Italy votes to build first Holocaust museum in Rome on 80th anniversary of Nazi raid
Initially proposed as Italy’s first Holocaust museum in 2005, the project has been mired in financial and bureaucratic delays

Demonstrators in Rome remember the raid of the city’s Jewish ghetto on its 80th anniversary, Oct. 16, 2023. (Andrea Ronchini/NurPhoto via Getty Images)
(JTA) — Italy’s government unanimously approved a bill to establish a Holocaust museum in Rome on Wednesday, 80 years after the Nazis rounded up over 1,000 Roman Jews to be deported and exterminated.
Initially proposed as Italy’s first Holocaust museum in 2005, the project has been mired in financial and bureaucratic delays. Prime Minister Giorgia Meloni and her culture minister, Gennaro Sangiuliano, announced plans to finally make the institution a reality in March.
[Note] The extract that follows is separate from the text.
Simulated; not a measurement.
{"material": "amorphous Ga₀.₈Mg₀.₂O₁.₄ on GaN", "family": "amorphous insulators on GaN and silicon carbide", "design": {"channel": "GaN", "host": "Ga", "guest": "Mg", "share": 0.2, "nitrogen": 0}, "what": "one periodic stack of amorphous Ga₀.₈Mg₀.₂O₁.₄ and GaN(0001), with two interfaces", "formula": "Ga164Mg11H18N120O86", "method": "Quenched from the melt with the learned potential PET-MAD, and partly relaxed in r²SCAN with the channel's inner planes held. The barriers use this stack's line-up, HSE06 edges for the channel, and dielectric-dependent PBE0 edges for the vibrating glass. The channel is two mirrored halves, whose backs are capped with hydrogen and face each other across a gap.", "check_against_measurements": {"summary": "Barriers for holes were compared with 18 photoemission values from three groups, mostly of simple oxides on GaN. A change of insulator within one group's values was 0.63 eV off, against 1.03 eV for predicting no change, but among the metal oxides alone it was hardly better than predicting no change. Barriers for electrons failed the same check (1.6 eV off, no better than no change), and oxynitrides, the interface's own dipole and the other properties are unchecked.", "properties": {"barrier for holes": {"bar": "missed, with an error in a change of 0.63 eV, where 0.5 was allowed and predicting no change gives 1.03", "least_change_taken_as_resolved": "0.65 eV"}}, "failed": {"barrier for electrons": "an error in a change of 1.63 eV, against a bar of 0.50 and 1.60 for predicting no change"}}, "known_limit": "Against 12 measured cases on GaN and SiC, ten of this method's conduction edges were within about 0.8 eV, as often high as low. MgO's was about 3 eV too low, and that of an oxide of Al and Ti 1.5 eV too high. So a change in the barrier for electrons between insulators was no better than predicting none.", "caveats": ["By our own rule, a cell is partly crystallised if its cations' strongest Bragg peak is over half a perfect crystal's. Glassy ones have 0.15 to 0.4 of it, and some lie between.", "The hybrid's gaps of these glasses can miss those of real films by about 2 eV either way. Silica's is 9.9 eV against a measured 8.9 (Afanas'ev and Stesmans, 2000), and MgO's barriers on GaN are 2.3 eV for holes and 0.1 for electrons, against a measured 1.2 and 2.8 (Supardan and colleagues, 2019)."], "against_photoemission": "This very pair wasn't compared. In the check's Ga₂O₃ on GaN, the insulator's conduction edge over the channel's valence edge is 0.38 eV below one group's measured value, and the barrier for holes is within 0.1 eV of one group's measured value. This design may miss by another amount.", "quench_ps": 14.1, "partly_crystallised": false, "strongest_bragg_peak_of_the_cations": 0.168, "barriers_ev": {"electrons": 0.729, "holes": 1.018}, "r2scan_gap_at_one_k_point_ev": 2.217, "largest_force_left_ev_angstrom": 0.107, "structure_from_learned_potential": {"lattice_angstrom": [[9.567, 5.524, 0.0], [-9.567, 5.524, 0.0], [0.0, 0.0, 47.692]], "sites_fractional": [["Ga", 0.9978, 0.499, 0.5896], ["Ga", 0.1653, 0.8312, 0.5888], ["Ga", 0.0023, 0.0039, 0.5862], ["Ga", 0.1654, 0.3359, 0.5842], ["Ga", 0.3327, 0.6662, 0.5873], ["Ga", 0.3332, 0.1642, 0.5883], ["Ga", 0.5017, 0.4994, 0.5881], ["Ga", 0.6653, 0.8336, 0.5872], ["Ga", 0.503, 0.0007, 0.5892], ["Ga", 0.6627, 0.3306, 0.5901], ["Ga", 0.8293, 0.6685, 0.5878], ["Ga", 0.8369, 0.1691, 0.5886], ["N", 0.1653, 0.6664, 0.5749], ["N", 0.3345, 0.9983, 0.5759], ["N", 0.1705, 0.1691, 0.5738], ["N", 0.3375, 0.5023, 0.5743], ["N", 0.4978, 0.8347, 0.5746], ["N", 0.4986, 0.331, 0.5752], ["N", 0.6643, 0.6661, 0.5739], ["N", 0.8334, 0.0003, 0.5747], ["N", 0.6664, 0.1672, 0.5755], ["N", 0.8292, 0.4992, 0.5768], ["N", 0.9997, 0.8329, 0.5747], ["N", 0.9978, 0.3351, 0.5734], ["Ga", 0.1661, 0.6664, 0.5341], ["Ga", 0.3337, 0.9995, 0.5344], ["Ga", 0.1677, 0.1668, 0.5332], ["Ga", 0.3349, 0.501, 0.5334], ["Ga", 0.4996, 0.8339, 0.5338], ["Ga", 0.5002, 0.333, 0.5341], ["Ga", 0.6664, 0.6665, 0.5335], ["Ga", 0.8332, 0.0003, 0.5338], ["Ga", 0.6665, 0.1668, 0.5344], ["Ga", 0.8327, 0.4994, 0.5348], ["Ga", 0.0001, 0.8329, 0.5338], ["Ga", 0.9987, 0.3336, 0.5333], ["N", 0.0, 0.5, 0.5204], ["N", 0.1667, 0.8333, 0.5204], ["N", 0.0, 0.0, 0.5204], ["N", 0.1667, 0.3333, 0.5204], ["N", 0.3333, 0.6667, 0.5204], ["N", 0.3333, 0.1667, 0.5204], ["N", 0.5, 0.5, 0.5204], ["N", 0.6667, 0.8333, 0.5204], ["N", 0.5, 0.0, 0.5204], ["N", 0.6667, 0.3333, 0.5204], ["N", 0.8333, 0.6667, 0.5204], ["N", 0.8333, 0.1667, 0.5204], ["Ga", 0.0, 0.5, 0.4794], ["Ga", 0.1667, 0.8333, 0.4794], ["Ga", 0.0, 0.0, 0.4794], ["Ga", 0.1667, 0.3333, 0.4794], ["Ga", 0.3333, 0.6667, 0.4794], ["Ga", 0.3333, 0.1667, 0.4794], ["Ga", 0.5, 0.5, 0.4794], ["Ga", 0.6667, 0.8333, 0.4794], ["Ga", 0.5, 0.0, 0.4794], ["Ga", 0.6667, 0.3333, 0.4794], ["Ga", 0.8333, 0.6667, 0.4794], ["Ga", 0.8333, 0.1667, 0.4794], ["N", 0.1667, 0.6667, 0.466], ["N", 0.3333, 1.0, 0.466], ["N", 0.1667, 0.1667, 0.466], ["N", 0.3333, 0.5, 0.466], ["N", 0.5, 0.8333, 0.466], ["N", 0.5, 0.3333, 0.466], ["N", 0.6667, 0.6667, 0.466], ["N", 0.8333, 1.0, 0.466], ["N", 0.6667, 0.1667, 0.466], ["N", 0.8333, 0.5, 0.466], ["N", 0.0, 0.8333, 0.466], ["N", 1.0, 0.3333, 0.466], ["Ga", 0.1667, 0.6667, 0.4249], ["Ga", 0.3333, 1.0, 0.4249], ["Ga", 0.1667, 0.1667, 0.4249], ["Ga", 0.3333, 0.5, 0.4249], ["Ga", 0.5, 0.8333, 0.4249], ["Ga", 0.5, 0.3333, 0.4249], ["Ga", 0.6667, 0.6667, 0.4249], ["Ga", 0.8333, 1.0, 0.4249], ["Ga", 0.6667, 0.1667, 0.4249], ["Ga", 0.8333, 0.5, 0.4249], ["Ga", 0.0, 0.8333, 0.4249], ["Ga", 1.0, 0.3333, 0.4249], ["N", 0.0, 0.5, 0.4115], ["N", 0.1667, 0.8333, 0.4115], ["N", 0.0, 0.0, 0.4115], ["N", 0.1667, 0.3333, 0.4115], ["N", 0.3333, 0.6667, 0.4115], ["N", 0.3333, 0.1667, 0.4115], ["N", 0.5, 0.5, 0.4115], ["N", 0.6667, 0.8333, 0.4115], ["N", 0.5, 0.0, 0.4115], ["N", 0.6667, 0.3333, 0.4115], ["N", 0.8333, 0.6667, 0.4115], ["N", 0.8333, 0.1667, 0.4115], ["Ga", 0.0, 0.5, 0.3705], ["Ga", 0.1667, 0.8333, 0.3705], ["Ga", 0.0, 0.0, 0.3705], ["Ga", 0.1667, 0.3333, 0.3705], ["Ga", 0.3333, 0.6667, 0.3705], ["Ga", 0.3333, 0.1667, 0.3705], ["Ga", 0.5, 0.5, 0.3705], ["Ga", 0.6667, 0.8333, 0.3705], ["Ga", 0.5, 0.0, 0.3705], ["Ga", 0.6667, 0.3333, 0.3705], ["Ga", 0.8333, 0.6667, 0.3705], ["Ga", 0.8333, 0.1667, 0.3705], ["N", 0.1667, 0.6667, 0.3571], ["N", 0.3333, 1.0, 0.3571], ["N", 0.1667, 0.1667, 0.3571], ["N", 0.3333, 0.5, 0.3571], ["N", 0.5, 0.8333, 0.3571], ["N", 0.5, 0.3333, 0.3571], ["N", 0.6667, 0.6667, 0.3571], ["N", 0.8333, 1.0, 0.3571], ["N", 0.6667, 0.1667, 0.3571], ["N", 0.8333, 0.5, 0.3571], ["N", 0.0, 0.8333, 0.3571], ["N", 1.0, 0.3333, 0.3571], ["H", 0.3333, 1.0, 0.3357], ["H", 0.1667, 0.1667, 0.3357], ["H", 0.3333, 0.5, 0.3357], ["H", 0.5, 0.8333, 0.3357], ["H", 0.6667, 0.6667, 0.3357], ["H", 0.6667, 0.1667, 0.3357], ["H", 0.8333, 0.5, 0.3357], ["H", 0.0, 0.8333, 0.3357], ["H", 1.0, 0.3333, 0.3357], ["Ga", 0.9978, 0.497, 0.0001], ["Ga", 0.1688, 0.8324, 0.0005], ["Ga", 0.0045, 0.0005, 0.0009], ["Ga", 0.1698, 0.3365, 0.0001], ["Ga", 0.3398, 0.6686, 0.0007], ["Ga", 0.3378, 0.1673, 0.9989], ["Ga", 0.5031, 0.4979, 0.9999], ["Ga", 0.67, 0.8308, 0.0016], ["Ga", 0.5051, 0.9968, 0.9998], ["Ga", 0.6712, 0.3265, 0.0007], ["Ga", 0.8309, 0.6567, 0.9996], ["Ga", 0.8351, 0.1631, 0.0012], ["N", 0.169, 0.6652, 0.0129], ["N", 0.3369, 0.9996, 0.0124], ["N", 0.1727, 0.1693, 0.0136], ["N", 0.3374, 0.5009, 0.0133], ["N", 0.5033, 0.8319, 0.0144], ["N", 0.5039, 0.3309, 0.0126], ["N", 0.6685, 0.6628, 0.014], ["N", 0.8372, 0.997, 0.0141], ["N", 0.6682, 0.1605, 0.0146], ["N", 0.8334, 0.4953, 0.0145], ["N", 0.9991, 0.8286, 0.0124], ["N", 0.0006, 0.3328, 0.0137], ["Ga", 0.1669, 0.6662, 0.0542], ["Ga", 0.3343, 0.0005, 0.054], ["Ga", 0.168, 0.1675, 0.0543], ["Ga", 0.334, 0.5002, 0.0543], ["Ga", 0.5004, 0.8334, 0.0548], ["Ga", 0.5005, 0.333, 0.054], ["Ga", 0.6669, 0.6659, 0.0545], ["Ga", 0.8338, 0.9997, 0.0548], ["Ga", 0.6668, 0.1658, 0.0549], ["Ga", 0.8334, 0.4995, 0.0548], ["Ga", 0.9994, 0.8323, 0.0541], ["Ga", 0.0001, 0.3335, 0.0544], ["N", 0.0, 0.5, 0.0679], ["N", 0.1667, 0.8333, 0.0679], ["N", 0.0, 0.0, 0.0679], ["N", 0.1667, 0.3333, 0.0679], ["N", 0.3333, 0.6667, 0.0679], ["N", 0.3333, 0.1667, 0.0679], ["N", 0.5, 0.5, 0.0679], ["N", 0.6667, 0.8333, 0.0679], ["N", 0.5, 0.0, 0.0679], ["N", 0.6667, 0.3333, 0.0679], ["N", 0.8333, 0.6667, 0.0679], ["N", 0.8333, 0.1667, 0.0679], ["Ga", 0.0, 0.5, 0.1089], ["Ga", 0.1667, 0.8333, 0.1089], ["Ga", 0.0, 0.0, 0.1089], ["Ga", 0.1667, 0.3333, 0.1089], ["Ga", 0.3333, 0.6667, 0.1089], ["Ga", 0.3333, 0.1667, 0.1089], ["Ga", 0.5, 0.5, 0.1089], ["Ga", 0.6667, 0.8333, 0.1089], ["Ga", 0.5, 0.0, 0.1089], ["Ga", 0.6667, 0.3333, 0.1089], ["Ga", 0.8333, 0.6667, 0.1089], ["Ga", 0.8333, 0.1667, 0.1089], ["N", 0.1667, 0.6667, 0.1223], ["N", 0.3333, 1.0, 0.1223], ["N", 0.1667, 0.1667, 0.1223], ["N", 0.3333, 0.5, 0.1223], ["N", 0.5, 0.8333, 0.1223], ["N", 0.5, 0.3333, 0.1223], ["N", 0.6667, 0.6667, 0.1223], ["N", 0.8333, 1.0, 0.1223], ["N", 0.6667, 0.1667, 0.1223], ["N", 0.8333, 0.5, 0.1223], ["N", 0.0, 0.8333, 0.1223], ["N", 1.0, 0.3333, 0.1223], ["Ga", 0.1667, 0.6667, 0.1634], ["Ga", 0.3333, 1.0, 0.1634], ["Ga", 0.1667, 0.1667, 0.1634], ["Ga", 0.3333, 0.5, 0.1634], ["Ga", 0.5, 0.8333, 0.1634], ["Ga", 0.5, 0.3333, 0.1634], ["Ga", 0.6667, 0.6667, 0.1634], ["Ga", 0.8333, 1.0, 0.1634], ["Ga", 0.6667, 0.1667, 0.1634], ["Ga", 0.8333, 0.5, 0.1634], ["Ga", 0.0, 0.8333, 0.1634], ["Ga", 1.0, 0.3333, 0.1634], ["N", 0.0, 0.5, 0.1768], ["N", 0.1667, 0.8333, 0.1768], ["N", 0.0, 0.0, 0.1768], ["N", 0.1667, 0.3333, 0.1768], ["N", 0.3333, 0.6667, 0.1768], ["N", 0.3333, 0.1667, 0.1768], ["N", 0.5, 0.5, 0.1768], ["N", 0.6667, 0.8333, 0.1768], ["N", 0.5, 0.0, 0.1768], ["N", 0.6667, 0.3333, 0.1768], ["N", 0.8333, 0.6667, 0.1768], ["N", 0.8333, 0.1667, 0.1768], ["Ga", 0.0, 0.5, 0.2178], ["Ga", 0.1667, 0.8333, 0.2178], ["Ga", 0.0, 0.0, 0.2178], ["Ga", 0.1667, 0.3333, 0.2178], ["Ga", 0.3333, 0.6667, 0.2178], ["Ga", 0.3333, 0.1667, 0.2178], ["Ga", 0.5, 0.5, 0.2178], ["Ga", 0.6667, 0.8333, 0.2178], ["Ga", 0.5, 0.0, 0.2178], ["Ga", 0.6667, 0.3333, 0.2178], ["Ga", 0.8333, 0.6667, 0.2178], ["Ga", 0.8333, 0.1667, 0.2178], ["N", 0.1667, 0.6667, 0.2313], ["N", 0.3333, 1.0, 0.2313], ["N", 0.1667, 0.1667, 0.2313], ["N", 0.3333, 0.5, 0.2313], ["N", 0.5, 0.8333, 0.2313], ["N", 0.5, 0.3333, 0.2313], ["N", 0.6667, 0.6667, 0.2313], ["N", 0.8333, 1.0, 0.2313], ["N", 0.6667, 0.1667, 0.2313], ["N", 0.8333, 0.5, 0.2313], ["N", 0.0, 0.8333, 0.2313], ["N", 1.0, 0.3333, 0.2313], ["H", 0.3333, 1.0, 0.2526], ["H", 0.1667, 0.1667, 0.2526], ["H", 0.3333, 0.5, 0.2526], ["H", 0.5, 0.8333, 0.2526], ["H", 0.6667, 0.6667, 0.2526], ["H", 0.6667, 0.1667, 0.2526], ["H", 0.8333, 0.5, 0.2526], ["H", 0.0, 0.8333, 0.2526], ["H", 1.0, 0.3333, 0.2526], ["O", 0.8838, 0.3272, 0.8094], ["Ga", 0.0699, 0.7476, 0.7519], ["O", 0.181, 0.587, 0.9169], ["O", 0.3416, 0.1626, 0.9588], ["Ga", 0.6364, 0.7093, 0.888], ["O", 0.0369, 0.0287, 0.9626], ["Ga", 0.0161, 0.179, 0.9477], ["O", 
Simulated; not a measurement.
{"material": "amorphous Hf₇₀Si₁₆Zr₈Al₆ oxide", "family": "amorphous high-κ oxides", "design": {"base": "Hf", "second": "Si", "second_percent": 16, "third": "Al", "third_percent": 6, "fourth": "Zr", "fourth_percent": 8, "nitrogen": 0}, "nominal_atomic_percent": {"Al": 2.02, "Hf": 23.57, "O": 66.33, "Si": 5.39, "Zr": 2.69}, "method": "One cell of this glass, which learned potentials quenched from the melt and DFT then relaxed. One cell's values scatter about the glass's. Springs kept the hot anions from pairing. So fast a quench leaves more disorder than a real glass has, and the composition may really crystallise or unmix. VASP then calculated the cells in r²SCAN+rVV10 at one k-point, without spin. A cell counts as relaxed if no force is over 0.15 eV/Å. A learned potential proposes how the ions follow a strain or a field, and directions in which it slides are pinned. That can leave one cell's modulus a fifth too high. The moduli are Voigt's averages, an upper bound. Neighbours are counted within 1.32 times the cation's usual distance to its three nearest anions, and their means are over the cations. The mean bond length averages each kind of bond's median. The formation energy is from the elements' crystals and molecules, whose runs had their own cutoff and k-meshes, with no correction. The electrons' responses are plain r²SCAN's. The spectrum is of independent electrons on a finer mesh, with the empty bands raised by HSE06's shift. Tauc's line is fitted where α is 30,000 to 200,000 per cm, and no gap is given where it ends well below the cells' lowest transitions. The index is at 633 nm, from ε∞ in a finite field, with that spectrum's dispersion.", "check_against_measurements": {"summary": "Against measurements on dense films and bulk glasses of oxides and oxynitrides, this method's mean error, and its root-mean-square error in a change, were: density 1% low and 5% (45 cases); Young's modulus 18% low and 21% (29 cases); index 1% high and 3% (34 cases); dielectric constant κ 3% low and 37% (76 cases); Tauc gap 13% low and 23% (31 cases, and 1 with no value). Over amorphous materials of all sorts, they were 1% high and 2% for 50 bond lengths, and 1% high and 13% for 53 coordination numbers. No formation energy or thermal conductivity was compared.", "properties": {"density": {"bar": "met", "least_change_taken_as_resolved": "12%"}, "Young's modulus": {"bar": "missed, with an error in a change of 21% (23% among films), against a bar of 11% and 64% for predicting no change", "least_change_taken_as_resolved": "26%"}, "refractive index": {"bar": "missed, with an error in a change of 4.1% among films, against a bar of 3.5% and 19% for predicting no change", "least_change_taken_as_resolved": "7%"}, "dielectric constant κ": {"bar": "missed, with an error in a change of 37% (45% among films), against a bar of 15% and 90% for predicting no change", "least_change_taken_as_resolved": "57%"}, "Tauc gap": {"bar": "missed, with an error in a change of 23%, against a bar of 9% and 39% for predicting no change", "least_change_taken_as_resolved": "26%"}, "mean bond length": {"bar": "missed, with an error in a change of 2.7% among films, against a bar of 2% and 22% for predicting no change", "least_change_taken_as_resolved": "4%"}, "mean coordination number": {"bar": "missed, with an error in a change of 13% (15% among films), against a bar of 10% and 69% for predicting no change", "least_change_taken_as_resolved": "17%"}}}, "atoms_in_the_cell": {"Al": 2, "Hf": 23, "O": 65, "Si": 5, "Zr": 3}, "density_g_per_cm3": 7.757, "youngs_modulus_gpa": 128.824, "mean_coordination": 5.788, "mean_bond_length_angstrom": 2.042, "formation_energy_ev_per_atom": -3.578, "bulk_modulus_gpa": 91.1, "shear_modulus_gpa": 50.946, "failures": [], "structure_from_the_learned_potential": {"cubic_cell_side_angstrom": 10.657, "positions_angstrom": {"Al": [[3.169, 6.438, 3.26], [2.425, 9.49, 2.015]], "Hf": [[8.884, 6.372, 4.884], [0.114, 8.907, 3.996], [6.85, 2.486, 5.844], [6.061, 3.912, 2.469], [9.014, 2.513, 0.275], [5.256, 7.972, 5.694], [5.513, 0.092, 3.119], [6.086, 3.944, 8.8], [9.384, 4.76, 7.74], [0.457, 5.42, 2.436], [10.624, 10.474, 9.991], [7.954, 9.873, 5.219], [2.157, 1.437, 4.064], [6.329, 9.092, 0.145], [1.355, 3.1, 8.992], [9.396, 2.843, 3.347], [7.121, 0.719, 8.654], [3.803, 0.614, 6.552], [7.48, 7.426, 8.156], [3.61, 10.491, 10.201], [3.92, 6.988, 8.797], [0.7, 6.805, 9.533], [1.762, 6.3, 5.912]], "O": [[2.999, 2.527, 7.875], [4.403, 5.191, 9.666], [4.527, 8.475, 9.956], [5.573, 0.161, 9.887], [8.034, 5.992, 6.693], [7.378, 9.389, 8.949], [9.353, 6.641, 8.841], [0.053, 0.197, 7.905], [5.653, 1.212, 7.14], [4.074, 10.131, 1.658], [6.039, 9.261, 4.346], [2.585, 2.374, 2.395], [8.786, 0.844, 9.809], [5.485, 6.961, 7.56], [0.374, 1.84, 10.207], [10.433, 6.345, 0.656], [8.781, 2.723, 5.296], [4.008, 0.432, 4.422], [0.698, 5.055, 8.613], [2.856, 10.477, 8.357], [7.466, 7.522, 10.395], [6.96, 0.963, 4.34], [5.97, 8.114, 1.903], [1.243, 8.309, 5.577], [8.154, 0.677, 6.779], [6.959, 6.826, 4.169], [3.704, 6.905, 4.969], [2.137, 3.999, 10.51], [3.389, 2.632, 5.409], [1.744, 5.529, 4.079], [9.967, 10.546, 5.044], [7.095, 10.485, 1.528], [5.167, 2.012, 2.197], [9.181, 4.163, 9.86], [10.532, 3.015, 7.531], [4.908, 5.872, 2.841], [10.496, 5.69, 6.162], [7.804, 3.161, 1.857], [3.49, 1.748, 10.62], [0.422, 2.331, 4.423], [1.778, 9.925, 0.385], [9.28, 8.243, 5.385], [2.563, 6.57, 10.331], [7.119, 5.505, 9.182], [2.525, 5.485, 1.82], [8.778, 9.468, 3.22], [6.867, 2.521, 9.9], [7.158, 5.693, 1.793], [6.324, 3.7, 4.344], [10.25, 7.099, 3.297], [1.401, 10.39, 3.166], [7.657, 3.397, 7.539], [9.531, 9.526, 0.74], [9.468, 4.812, 3.687], [9.374, 1.155, 1.995], [7.058, 8.639, 6.555], [5.191, 3.776, 6.956], [1.766, 0.515, 6.011], [4.039, 9.289, 6.494], [10.401, 3.641, 1.702], [0.429, 8.729, 9.004], [2.197, 7.403, 7.818], [4.365, 3.987, 1.097], [2.314, 7.952, 2.766], [2.87, 4.961, 6.9]], "Si": [[3.198, 5.091, 0.333], [3.792, 2.451, 1.361], [6.265, 6.78, 2.698], [8.701, 10.324, 1.87], [3.593, 3.556, 6.715]], "Zr": [[10.192, 1.437, 6.27], [1.423, 9.44, 7.28], [8.468, 5.882, 0.142]]}}, "structure_relaxed_by_dft": {"cubic_cell_side_angstrom": 10.631, "positions_angstrom": {"Al": [[3.153, 6.422, 3.297], [2.379, 9.461, 2.002]], "Hf": [[8.805, 6.354, 4.918], [0.089, 8.886, 3.997], [6.921, 2.433, 5.816], [6.142, 3.993, 2.268], [9.451, 2.57, 0.351], [5.247, 7.94, 5.769], [5.478, 0.074, 3.12], [5.913, 3.956, 8.591], [9.382, 4.626, 7.682], [0.453, 5.436, 2.479], [10.574, 10.405, 9.931], [7.922, 9.835, 5.275], [2.08, 1.455, 4.023], [6.321, 9.007, 0.154], [1.549, 3.079, 8.9], [9.195, 2.91, 3.505], [7.085, 0.794, 8.684], [3.802, 0.609, 6.524], [7.483, 7.352, 8.216], [3.593, 10.46, 10.182], [3.868, 6.968, 8.809], [0.628, 6.7, 9.526], [1.716, 6.269, 5.973]], "O": [[3.23, 2.603, 7.757], [4.321, 5.15, 9.623], [4.474, 8.422, 9.999], [5.554, 0.04, 9.835], [7.972, 5.877, 6.705], [7.476, 9.362, 9.028], [9.318, 6.511, 8.804], [10.629, 0.101, 7.877], [5.67, 1.155, 7.015], [4.006, 10.168, 1.687], [5.97, 9.322, 4.473], [2.613, 2.303, 2.345], [8.76, 1.028, 9.831], [5.476, 6.885, 7.619], [0.573, 1.751, 10.124], [10.34, 6.201, 0.666], [8.882, 2.868, 5.515], [3.978, 0.491, 4.429], [0.834, 5.043, 8.445], [2.798, 10.547, 8.357], [7.37, 7.37, 10.397], [7.04, 0.953, 4.308], [5.852, 8.173, 2.025], [1.222, 8.262, 5.575], [8.14, 0.708, 6.757], [6.811, 6.888, 4.328], [3.711, 6.924, 4.969], [2.03, 4.012, 10.52], [3.23, 2.77, 5.224], [1.732, 5.532, 4.123], [9.939, 10.497, 5.052], [6.999, 10.443, 1.538], [5.236, 2.038, 2.175], [9.361, 4.075, 9.732], [0.035, 2.931, 7.551], [4.911, 5.8, 2.882], [10.428, 5.644, 6.112], [7.795, 3.627, 1.183], [3.502, 1.764, 10.548], [0.312, 2.291, 4.373], [1.75, 9.863, 0.365], [9.237, 8.206, 5.407], [2.508, 6.552, 10.33], [7.115, 5.341, 9.201], [2.515, 5.476, 1.856], [8.706, 9.468, 3.249], [6.246, 2.433, 9.637], [7.199, 5.856, 1.956], [6.954, 3.523, 3.973], [10.187, 7.098, 3.303], [1.347, 10.36, 3.144], [7.629, 3.255, 7.605], [9.497, 9.659, 0.811], [9.407, 4.857, 3.651], [9.079, 1.315, 2.102], [7.048, 8.598, 6.639], [5.303, 3.757, 6.553], [1.749, 0.564, 6.007], [3.951, 9.252, 6.558], [10.464, 3.555, 1.867], [0.414, 8.639, 9.008], [2.181, 7.395, 7.805], [4.332, 3.996, 1.09], [2.285, 7.926, 2.771], [3.041, 5.035, 6.87]], "Si": [[3.139, 5.076, 0.354], [3.842, 2.429, 1.338], [6.198, 6.835, 2.812], [8.59, 10.384, 1.932], [3.667, 3.616, 6.498]], "Zr": [[10.204, 1.396, 6.286], [1.443, 9.385, 7.278], [8.351, 5.632, 0.185]]}}, "run_times": ["melt and quench on the learned potential PET-MAD-S 1.6 (with VASP's single points, to correct its pressure), 6 runs (98 to 101 atoms): 6,373 to 6,859 s each on 4 vCPUs (AMD EPYC).", "r²SCAN+rVV10 relaxation in VASP, 6 runs (98 to 101 atoms): 272 to 1,743 s each on 16 vCPUs (AMD EPYC, Intel Xeon).", "r²SCAN response to a field in VASP, 4 runs (98 to 101 atoms): 800 to 1,849 s each on 16 vCPUs (AMD EPYC, Intel Xeon).", "r²SCAN+rVV10 force constants in VASP, 4 runs (98 to 101 atoms): 730 to 1,107 s each on 16 vCPUs (AMD EPYC, Intel Xeon).", "r²SCAN+rVV10 elastic constants in VASP, 6 runs (98 to 101 atoms): 823 to 1,666 s each on 16 vCPUs (AMD EPYC, Intel Xeon).", "HSE06 levels in VASP, 4 runs (98 to 101 atoms): 172 to 268 s each on 16 vCPUs (AMD EPYC).", "r²SCAN optical spectrum in VASP, 4 runs (98 to 101 atoms): 778 to 854 s each on 16 vCPUs (AMD EPYC)."]}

A bill to establish the Shoah Museum passed the Senate this summer and received final approval in the Lower House Chamber of Deputies on Wednesday, along with a round of applause.
The bill includes 10 million euros in funding for the center, set to be constructed symbolically next to the park of Villa Torlonia, where fascist dictator Benito Mussolini resided from 1925 to 1943.
Monday marked the 80th anniversary of the Nazi raid on Rome’s Jewish ghetto on Oct. 16, 1943, when 1,259 people were rounded up from their homes. Within days, more than 1,000 were identified as Jews and deported to Auschwitz. Only 16 survived.
Emanuele Di Porto, now 92, was 12 years old when German troops seized him and his mother from the Roman Ghetto. As they were loaded onto a truck, his mother pushed him off and pretended not to know him. The confused boy wandered to a tram stop and got on the first tram he found. He rode the tram for two days, protected by drivers who took turns feeding and watching over him. On the third day, a neighbor recognized Di Porto and helped him reunite with his father and siblings. He never saw his mother again.
Di Porto’s story is being commemorated this month with an exhibit on city buses that riders can visit and follow on the tram route that saved his life. He inaugurated the traveling exhibit on Oct. 10.
Just three days after Hamas surprised Israel with a cross-border attack, killing 1,400 Israelis and taking 200 people hostage, Di Porto said he was shaken by the new scenes of mass murder.
“I am reliving the nightmare of 80 years ago,” he said to ANSA.
Meloni also referenced the Hamas assault while meeting with the head of Rome’s Jewish community on Monday, according to the Associated Press. The prime minister — a far-right leader who has in the past worried Jews through some of her rhetoric and associations — said the targeting of Israeli civilians was proof that “antisemitic hatred” lives on.
Meloni added that Italy’s “fascist complicity” in the 1943 roundup should be remembered alongside the Nazi crimes.
Mario Venezia, president of the Shoah Museum Foundation that is heading the project to build the museum, also said it was critical for the center to emphasize Italy’s role in the Holocaust. Italy was the birthplace of fascism, he told the AP.
“Italy was not conquered by the Nazis. Italy was side by side with the Nazis, and many political ideas of the fascists were adopted by the Nazis,’’ Venezia said.